• Resolved kaj69

    (@kaj69)


    Hi,
    I’m having TSF to create the sitemap (“Output Sitemap” and “Add sitemap locations in robots” are checked). I can view the sitemap when clicking “The sitemap can be found here”.

    But, when doing a Site Audit using SEMrush I receive an error, “sitemap.xml file has format errors”. I have asked SEMrush to provide more detailed info of what is actually wrong and received the answer:

    Here is the checking tool on which our sitemap checker is based:
    https://www.freeformatter.com/xml-validator-xsd.html
    
    Unfortunately the page https://www.wpsupport.se/sitemap.xml is not available to view at the moment.
    
    curl -i -sS -L --max-time 5 -A  'Mozilla/5.0 ooglebot/2.1; +https://www.google.com/bot.html)' https://www.wpsupport.se/sitemap.xml
    HTTP/1.1 451 Unavailable For Legal Reasons
    Date: Wed, 10 May 2017 12:18:34 GMT
    Server: Apache
    X-Powered-By: PHP/7.0.18
    Cache-Control: max-age=0
    Expires: Wed, 10 May 2017 12:18:34 GMT
    Vary: Accept-Encoding
    Transfer-Encoding: chunked
    Content-Type: text/html; charset=UTF-8

    If I manually paste the TSF-sitemap for validation at freeformatter.com then errors are shown.

    If I remove some lines in the beginning, leaving the following:

    <?xml version="1.0" encoding="UTF-8"?>
    <urlset xmlns="https://www.sitemaps.org/schemas/sitemap/0.9">
    <!-- Sitemap is generated on 2017-05-09 10:10:43 -->
    	<url>

    then the validation is passed.

    While searching the TSF-forum I’ve found older posts saying that TSF works well with “Google XML Sitemap” and in the description of TSF it says that it “creates a sitemap with all your pages, posts…”

    As I’m using SEMrush’s Site Audit to show my clients the technical SEO-status, is there anything I can do to eliminate the error message of “Sitemap has format errors”?

    Are other sitemap plugins required (i.e. Google XML Sitemap) or is TSF sufficiently today?
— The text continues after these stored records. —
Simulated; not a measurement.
{"material": "amorphous Zr₀.₇Sc₀.₃O₁.₁₃N₀.₄₈ on GaN", "family": "amorphous insulators on GaN and silicon carbide", "design": {"channel": "GaN", "host": "Zr", "guest": "Sc", "share": 0.3, "nitrogen": 0.3}, "what": "one periodic stack of amorphous Zr₀.₇Sc₀.₃O₁.₁₃N₀.₄₈ and GaN(0001), with two interfaces", "formula": "Ga120Sc13Zr30H18N143O54", "method": "Quenched from the melt with the learned potential PET-MAD, and partly relaxed in r²SCAN with the channel's inner planes held. The barriers use this stack's line-up, HSE06 edges for the channel, and dielectric-dependent PBE0 edges for the vibrating glass. The channel is two mirrored halves, whose backs are capped with hydrogen and face each other across a gap.", "check_against_measurements": {"summary": "Barriers for holes were compared with 18 photoemission values from three groups, mostly of simple oxides on GaN. A change of insulator within one group's values was 0.63 eV off, against 1.03 eV for predicting no change, but among the metal oxides alone it was hardly better than predicting no change. Barriers for electrons failed the same check (1.6 eV off, no better than no change), and oxynitrides, the interface's own dipole and the other properties are unchecked.", "properties": {"barrier for holes": {"bar": "missed, with an error in a change of 0.63 eV, where 0.5 was allowed and predicting no change gives 1.03", "least_change_taken_as_resolved": "0.65 eV"}}, "failed": {"barrier for electrons": "an error in a change of 1.63 eV, against a bar of 0.50 and 1.60 for predicting no change"}}, "caveats": ["The hybrid's gaps of these glasses can miss those of real films by about 2 eV either way. Silica's is 9.9 eV against a measured 8.9 (Afanas'ev and Stesmans, 2000), and MgO's barriers on GaN are 2.3 eV for holes and 0.1 for electrons, against a measured 1.2 and 2.8 (Supardan and colleagues, 2019)."], "caution": "Some of these results are doubtful; see the notes after them.", "against_photoemission": "This very pair wasn't compared. In the check's ZrO₂ on GaN, the insulator's conduction edge over the channel's valence edge is 0.32 eV below one group's measured value, and the barrier for holes is 0.75 eV above one group's measured value. Nitrogen moves the valence edge, and this design may miss by another amount.", "quench_ps": 13.8, "barriers_ev": {"electrons": 0.626, "holes": 0.139}, "r2scan_gap_at_one_k_point_ev": 2.263, "largest_force_left_ev_angstrom": 0.048, "structure_from_learned_potential": {"lattice_angstrom": [[9.567, 5.524, 0.0], [-9.567, 5.524, 0.0], [0.0, 0.0, 44.67]], "sites_fractional": [["Ga", 0.0008, 0.4939, 0.6297], ["Ga", 0.1671, 0.8318, 0.6301], ["Ga", 0.9977, 0.9972, 0.6285], ["Ga", 0.1628, 0.3277, 0.6274], ["Ga", 0.3297, 0.6603, 0.6271], ["Ga", 0.3335, 0.1614, 0.6299], ["Ga", 0.4946, 0.4946, 0.6297], ["Ga", 0.6653, 0.8271, 0.6273], ["Ga", 0.4993, 0.9955, 0.6266], ["Ga", 0.6606, 0.3299, 0.6279], ["Ga", 0.8313, 0.6645, 0.6277], ["Ga", 0.8279, 0.1607, 0.6254], ["N", 0.1631, 0.6634, 0.6142], ["N", 0.3322, 0.9963, 0.6139], ["N", 0.1671, 0.1622, 0.6148], ["N", 0.3299, 0.4942, 0.6133], ["N", 0.4983, 0.8276, 0.6137], ["N", 0.4951, 0.3297, 0.614], ["N", 0.6631, 0.6598, 0.6139], ["N", 0.8309, 0.9946, 0.6131], ["N", 0.663, 0.1652, 0.6133], ["N", 0.8331, 0.4968, 0.615], ["N", 0.9993, 0.8302, 0.6143], ["N", 0.9966, 0.3283, 0.6132], ["Ga", 0.1659, 0.6666, 0.5704], ["Ga", 0.3326, 0.9996, 0.5702], ["Ga", 0.1672, 0.166, 0.5705], ["Ga", 0.3333, 0.4993, 0.5699], ["Ga", 0.4997, 0.8324, 0.5698], ["Ga", 0.4989, 0.3329, 0.5704], ["Ga", 0.666, 0.6652, 0.5701], ["Ga", 0.8334, 0.9989, 0.5696], ["Ga", 0.666, 0.1669, 0.5695], ["Ga", 0.8338, 0.4997, 0.5706], ["Ga", 0.0003, 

[4.67, 2.73, 28.99], [0.65, 7.2, 27.8], [0.62, 7.67, 40.55], [4.59, 7.43, 39.2], [0.62, 10.93, 38.35], [4.59, 8.66, 37.81], [0.62, 9.76, 36.68], [4.59, 10.86, 35.66], [0.62, 8.5, 35.25], [4.59, 7.43, 34.16], [0.64, 11.03, 33.13], [4.59, 8.74, 32.58], [0.74, 9.84, 31.63], [4.6, 10.83, 30.51], [0.66, 8.63, 30.0], [4.64, 7.41, 29.23], [0.54, 12.68, 27.79], [0.62, 12.36, 40.55], [4.59, 12.12, 39.2], [0.62, 1.55, 38.35], [4.59, 13.36, 37.81], [0.62, 14.45, 36.68], [4.59, 1.47, 35.66], [0.62, 13.2, 35.25], [4.59, 12.12, 34.16], [0.6, 1.62, 33.16], [4.57, 13.35, 32.71], [0.5, 14.51, 31.64], [4.58, 1.64, 30.66], [0.54, 13.21, 30.15], [4.56, 12.14, 29.11], [0.59, 1.39, 28.25]], "largest_force_eV_per_A": 0.126}, "notes_on_the_results": {"warnings": ["The joined cell has rearranged, moving an atom of O in SrSb₂O₆ by 2.5 Å and an atom of O in MoO₂ by 1.6 Å, and another search could end elsewhere.", "The crystals have begun to react or mix, and the values include that. These atoms have lost at least half of their shortest bonds to their own crystal, and are bonded to the other: 1 O of MoO₂ (from Mo to Sb)."]}, "run_times": ["structure search with the learned potential PET-MAD and D3 (198 atoms): 901 s on 16 vCPUs (AMD EPYC).", "r²SCAN+rVV10 potentials and edges of a bulk crystal in our DFT code (9 atoms): 5 s on 16 vCPUs (AMD EPYC).", "HSE06 band edges of a bulk crystal in our DFT code (9 atoms): 9 s on 16 vCPUs (AMD EPYC).", "r²SCAN+rVV10 relaxation of a slab in our DFT code, 4 runs (90 to 198 atoms): 173 to 3,725 s each on 16 vCPUs (Intel Xeon).", "r²SCAN+rVV10 single point of a slab in our DFT code, 3 runs (90 to 198 atoms): 59 to 353 s each on 16 vCPUs (Intel Xeon)."]}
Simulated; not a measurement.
{"formula": "TlAsBr4", "space_group": "C2/c", "property": "orbital make-up of the electronic states", "method": {"name": "r²SCAN+rVV10, with Löwdin's projections of the states", "program": "our DFT code", "known_error": "In our tests on 61 crystals, our DFT code and VASP agreed within 0.05 eV on a centre and 1 point on a share nine times in ten, but another choice of orbitals often changes a share by 10 to 60% of itself, and typically moves a centre by 0.1 eV, or by 0.3 for an early metal's d and 0.7 for a metal's p."}, "notes": ["Our DFT code projects the states on free atoms' orbitals, made orthogonal by Löwdin's method, and our own script averages over energy, so counts and shares are approximate.", "A shell's centre is the mean energy of the middle 80% of its filled states, over all its element's atoms, and its marks are the means around their 10% and 90% points. Its count includes its share of the bonds, so a formally empty shell has one too.", "Energies are from the valence-band top, and states are counted down to −17 eV. A shell may have gaps between its marks, so its centre is a mean and needn't be a level. Weight in a distant band can pull a mark far out, and the centre too.", "The shares of the highest filled and the lowest empty state are means over any states that are degenerate with them. Those within 0.3 eV can differ, since a flatter band nearby can outweigh that state.", "The rest of the states lies in shells that aren't named, such as most elements' outer s, or in no orbital, as between the atoms.", "These states are calculated without spin–orbit coupling, which would split Br 4p and Tl 6p.", "The remaining notes are on the crystal's structure and ground state.", "Without spin–orbit coupling, the gap in r²SCAN+rVV10 of a halide of Tl or Pb is typically about 10% too narrow.", "With spin–orbit coupling a gap in r²SCAN+rVV10 is usually too narrow, so it needn't be nearer the real one than the gap without."], "caution": "The crystal's structure or ground state is in some doubt; see the notes after the results.", "structure": {"cell": {"a": 9.245, "b": 14.707, "c": 6.739, "beta": 121.92}, "sites": [["Tl", "4e", 0, 0.1077, 0.25], ["As", "4e", 0, 0.5856, 0.25], ["Br", "8f", 0.1491, 0.3001, 0.6695], ["Br", "8f", 0.235, 0.4409, 0.2005]], "relaxed_in": "r²SCAN+rVV10", "starting_structure": "a calculated one from the Alexandria database"}, "values": {"filled_shells": {"Tl 6s": {"electrons_per_atom": 2.0, "centre_eV": -3.69, "lower_mark_eV": -5.0, "upper_mark_eV": -0.6}, "Tl 6p": {"electrons_per_atom": 0.8, "centre_eV": null, "lower_mark_eV": null, "upper_mark_eV": -1.2}, "As 4s": {"electrons_per_atom": 1.9, "centre_eV": -9.88, "lower_mark_eV": -15.5, "upper_mark_eV": -1.4}, "As 4p": {"electrons_per_atom": 2.4, "centre_eV": null, "lower_mark_eV": null, "upper_mark_eV": -2.7}, "Br 4p": {"electrons_per_atom": 5.3, "centre_eV": -2.02, "lower_mark_eV": -4.4, "upper_mark_eV": -0.8}}, "shares_within_0.3_eV_of_the_valence_band_top_percent": {"Br 4p": 73, "Tl 6s": 13, "As 4s": 10, "As 4p": 2, "Tl 6p": 1, "the rest": 1}, "shares_within_0.3_eV_of_the_conduction_band_bottom_percent": {"As 4p": 43, "Tl 6p": 26, "Br 4p": 20, "the rest": 10}, "shares_of_the_highest_filled_state_percent": {"Br 4p": 71, "Tl 6s": 17, "As 4s": 10, "As 4p": 2, "the rest": 1}, "shares_of_the_lowest_empty_state_percent": {"As 4p": 43, "Tl 6p": 33, "Br 4p": 15, "the rest": 9}}, "ground_state": {"method": "r²SCAN+rVV10", "program": "our DFT code", "energy_above_hull_meV_per_atom": 34, "magnetic_order": "none"}, "notes_on_the_results": {"notes": ["Part of Tl 6p lies far down, among the s bands, which pull its lower mark down to −14.7 eV, and can pull its centre too, which comes out at −4.78 eV, so neither is given as a value.", "Part of As 4p lies far down, among the s bands, which pull its lower mark down to −12.1 eV, and can pull its centre too, which comes out at −4.61 eV, so neither is given as a value.", "The remaining notes are on the crystal's structure and ground state.", "The crystal's strongest bonds, judged by their lengths, formed layers before its relaxation, and now form a three-dimensional network."]}, "run_times": {"this_property": ["Our DFT code, r²SCAN+rVV10 single point with density of states (12 atoms, 5×5×5 k-mesh, 10×10×10 k-mesh for the density of states): 59 s on 16 vCPUs (Intel Xeon)."]}}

Viewing 5 replies - 1 through 5 (of 5 total)
  • Plugin Author Sybre Waaijer

    (@cybr)

    Hi @kaj69,

    What you’re describing is unlikely with TSF (it tries to defend itself), though it’s very common in general when other plugins extravagate with power beyond their capabilities.

    When that happens, these can be any of the causes:

    1. A minification plugin minifies the sitemap incorrectly. The sitemap is already minified…
    2. Some plugins tend to add incorrect headers. The dynamic sitemap should act as an XML file. Not a webpage.
    3. Some plugins write PHP outside of guideline standards, causing whitepsace to form where it shouldn’t. (i.e. stray PHP opening/closing tags)
    4. Firewall plugins are too easily to set up incorrectly so they eradicate everything in their path.
    5. Firewalls should be set up at the server level. Good WP hosting companies generally do this with something like modsecurity.

    I’m highlighting the firewall because I got this trying to check your sitemap:
    WordFence too strict

    About the sitemap:
    The sitemap of TSF keeps Search Engines up-to-date with the latest post/page/product/cpt changes of your website. It’s not required to get your website indexed or ranked; in fact, it has zero effect on ranking at all.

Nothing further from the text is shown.